Task to carry out: According to the article on US aims in Ukraine and other former Soviet republics, on what date was the Pentagon inaugurated?

It's now or never for Washington
America's real aim in Ukraine and other former Soviet republics is to seize
control of vital resources before China and India can challenge US dominance.
by Mark Almond
New Statesman (December 06 2004)
Are we on the brink of a new cold war? On both sides of the Atlantic, media
commentators see the crisis in Ukraine as comparable to the Berlin crises,
involving the US and the Soviet Union, which kept the world on tenterhooks for
decades. In this supposed drama, a resurgent Kremlin under an ex-KGB colonel is
suppressing freedom at home and encroaching on ex-Soviet republics around his
country's vast rim.
This terror of shadows has a track record of success. In the 1970s and early
1980s, the ailing world of Leonid Brezhnev was portrayed as a sinister
superpower with its tentacles almost around Uncle Sam's throat. The US
and the majority of western European nations combined behind a programme
of arms build-up and covert sponsorship of anti-communist dissidents.
The coincidence of dates is not often noted, but the Pentagon was inaugurated
on 11 September 1941, exactly sixty years before it took its first direct hit.
In my view, its role was positive for many years: few would regret the fall of
Hitler or the deterrence of Stalin. But America's bloodless victory in the cold
war did not lead her to rest on her laurels. As early as 1992, Pentagon insiders
led by Paul Wolfowitz and sponsored by the then defence secretary, Dick Cheney
(under President Bush I), had drawn up a doctrine designed to prevent any power
getting the "capacity" to challenge the US in the future. Not only potential
foes but friends were to be kept subordinate.
There was no peace dividend. Instead, US defence spending rose. Now the Pentagon
spends more than the European Union, Russia, China and India combined. As one
Pentagon friend said to me recently: "The new arms race is between the US army
today and the US army which might fight it tomorrow!"

Dataset extract:
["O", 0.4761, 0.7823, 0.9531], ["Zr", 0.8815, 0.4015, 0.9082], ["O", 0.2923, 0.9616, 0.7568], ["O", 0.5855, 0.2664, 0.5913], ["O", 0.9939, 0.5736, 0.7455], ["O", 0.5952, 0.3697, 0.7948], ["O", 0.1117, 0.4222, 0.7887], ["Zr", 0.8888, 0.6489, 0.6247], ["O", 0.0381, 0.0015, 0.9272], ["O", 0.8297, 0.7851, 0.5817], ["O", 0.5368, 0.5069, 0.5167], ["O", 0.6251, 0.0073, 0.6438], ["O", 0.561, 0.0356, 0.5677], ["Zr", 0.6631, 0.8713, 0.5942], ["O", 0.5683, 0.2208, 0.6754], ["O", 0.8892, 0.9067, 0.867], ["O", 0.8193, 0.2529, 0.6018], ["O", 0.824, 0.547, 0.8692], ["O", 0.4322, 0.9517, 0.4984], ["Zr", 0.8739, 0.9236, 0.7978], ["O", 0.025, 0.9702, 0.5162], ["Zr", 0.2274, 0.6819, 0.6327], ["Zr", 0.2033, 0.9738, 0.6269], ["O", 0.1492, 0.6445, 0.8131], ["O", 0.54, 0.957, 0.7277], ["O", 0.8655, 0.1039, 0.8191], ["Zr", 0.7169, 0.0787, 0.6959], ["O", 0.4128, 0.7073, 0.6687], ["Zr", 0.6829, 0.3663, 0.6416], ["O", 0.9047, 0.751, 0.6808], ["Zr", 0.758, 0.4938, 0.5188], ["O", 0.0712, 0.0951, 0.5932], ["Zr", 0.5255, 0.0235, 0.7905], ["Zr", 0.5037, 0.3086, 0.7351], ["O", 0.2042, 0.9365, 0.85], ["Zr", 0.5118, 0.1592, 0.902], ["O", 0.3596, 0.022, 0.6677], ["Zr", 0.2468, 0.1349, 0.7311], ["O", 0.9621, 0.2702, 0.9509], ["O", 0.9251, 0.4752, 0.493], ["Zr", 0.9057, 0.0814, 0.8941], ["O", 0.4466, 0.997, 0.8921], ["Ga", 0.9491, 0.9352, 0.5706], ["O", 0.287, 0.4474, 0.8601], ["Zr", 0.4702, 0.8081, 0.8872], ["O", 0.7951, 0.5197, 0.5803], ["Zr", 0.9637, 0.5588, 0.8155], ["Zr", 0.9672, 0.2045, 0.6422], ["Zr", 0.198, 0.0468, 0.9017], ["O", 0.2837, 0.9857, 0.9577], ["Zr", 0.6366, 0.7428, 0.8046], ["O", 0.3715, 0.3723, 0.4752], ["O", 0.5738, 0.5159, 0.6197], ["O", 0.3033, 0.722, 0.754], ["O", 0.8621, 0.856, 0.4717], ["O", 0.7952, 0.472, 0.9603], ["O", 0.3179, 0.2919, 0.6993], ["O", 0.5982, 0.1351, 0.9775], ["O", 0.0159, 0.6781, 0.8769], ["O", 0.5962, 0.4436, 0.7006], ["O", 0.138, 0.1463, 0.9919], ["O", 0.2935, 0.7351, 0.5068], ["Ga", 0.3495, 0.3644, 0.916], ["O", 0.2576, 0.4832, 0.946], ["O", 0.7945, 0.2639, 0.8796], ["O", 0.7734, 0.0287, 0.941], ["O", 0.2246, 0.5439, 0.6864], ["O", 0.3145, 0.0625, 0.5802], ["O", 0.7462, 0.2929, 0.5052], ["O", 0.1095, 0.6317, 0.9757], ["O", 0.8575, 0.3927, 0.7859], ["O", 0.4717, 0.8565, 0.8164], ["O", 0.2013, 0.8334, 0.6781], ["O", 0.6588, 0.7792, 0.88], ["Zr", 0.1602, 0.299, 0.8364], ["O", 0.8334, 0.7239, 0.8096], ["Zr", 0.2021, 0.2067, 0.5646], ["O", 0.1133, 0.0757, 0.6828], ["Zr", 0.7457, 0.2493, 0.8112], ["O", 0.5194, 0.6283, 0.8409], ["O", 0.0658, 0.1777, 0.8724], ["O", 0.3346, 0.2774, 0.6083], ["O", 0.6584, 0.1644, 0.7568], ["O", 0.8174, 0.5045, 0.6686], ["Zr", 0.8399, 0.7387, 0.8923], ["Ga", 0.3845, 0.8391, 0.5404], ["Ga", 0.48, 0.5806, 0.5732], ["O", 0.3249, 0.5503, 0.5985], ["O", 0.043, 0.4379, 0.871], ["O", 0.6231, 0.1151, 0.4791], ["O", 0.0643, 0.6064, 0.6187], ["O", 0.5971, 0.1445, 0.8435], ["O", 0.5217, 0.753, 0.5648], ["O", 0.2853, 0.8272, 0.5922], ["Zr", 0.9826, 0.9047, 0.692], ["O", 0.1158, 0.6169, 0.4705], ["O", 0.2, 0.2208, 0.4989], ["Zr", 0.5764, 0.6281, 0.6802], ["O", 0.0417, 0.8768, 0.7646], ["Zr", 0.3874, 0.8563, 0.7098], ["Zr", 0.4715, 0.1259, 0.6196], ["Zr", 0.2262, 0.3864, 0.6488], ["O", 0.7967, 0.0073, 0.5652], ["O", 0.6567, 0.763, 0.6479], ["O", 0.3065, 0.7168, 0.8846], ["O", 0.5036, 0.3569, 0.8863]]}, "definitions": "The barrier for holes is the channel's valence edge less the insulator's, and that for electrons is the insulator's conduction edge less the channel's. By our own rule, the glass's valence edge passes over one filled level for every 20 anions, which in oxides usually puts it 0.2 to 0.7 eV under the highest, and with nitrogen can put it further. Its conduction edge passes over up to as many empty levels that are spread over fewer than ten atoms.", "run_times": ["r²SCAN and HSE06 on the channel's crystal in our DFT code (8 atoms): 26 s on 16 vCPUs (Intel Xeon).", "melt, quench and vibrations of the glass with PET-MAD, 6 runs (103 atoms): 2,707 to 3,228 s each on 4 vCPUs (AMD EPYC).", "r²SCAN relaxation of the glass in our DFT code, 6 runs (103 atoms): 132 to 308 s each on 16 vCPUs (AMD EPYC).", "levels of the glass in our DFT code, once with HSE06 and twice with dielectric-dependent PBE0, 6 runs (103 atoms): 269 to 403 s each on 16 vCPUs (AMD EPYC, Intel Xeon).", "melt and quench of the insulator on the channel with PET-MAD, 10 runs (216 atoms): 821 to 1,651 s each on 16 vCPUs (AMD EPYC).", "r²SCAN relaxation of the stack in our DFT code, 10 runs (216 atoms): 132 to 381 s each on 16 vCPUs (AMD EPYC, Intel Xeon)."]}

Task output: 11 September 1941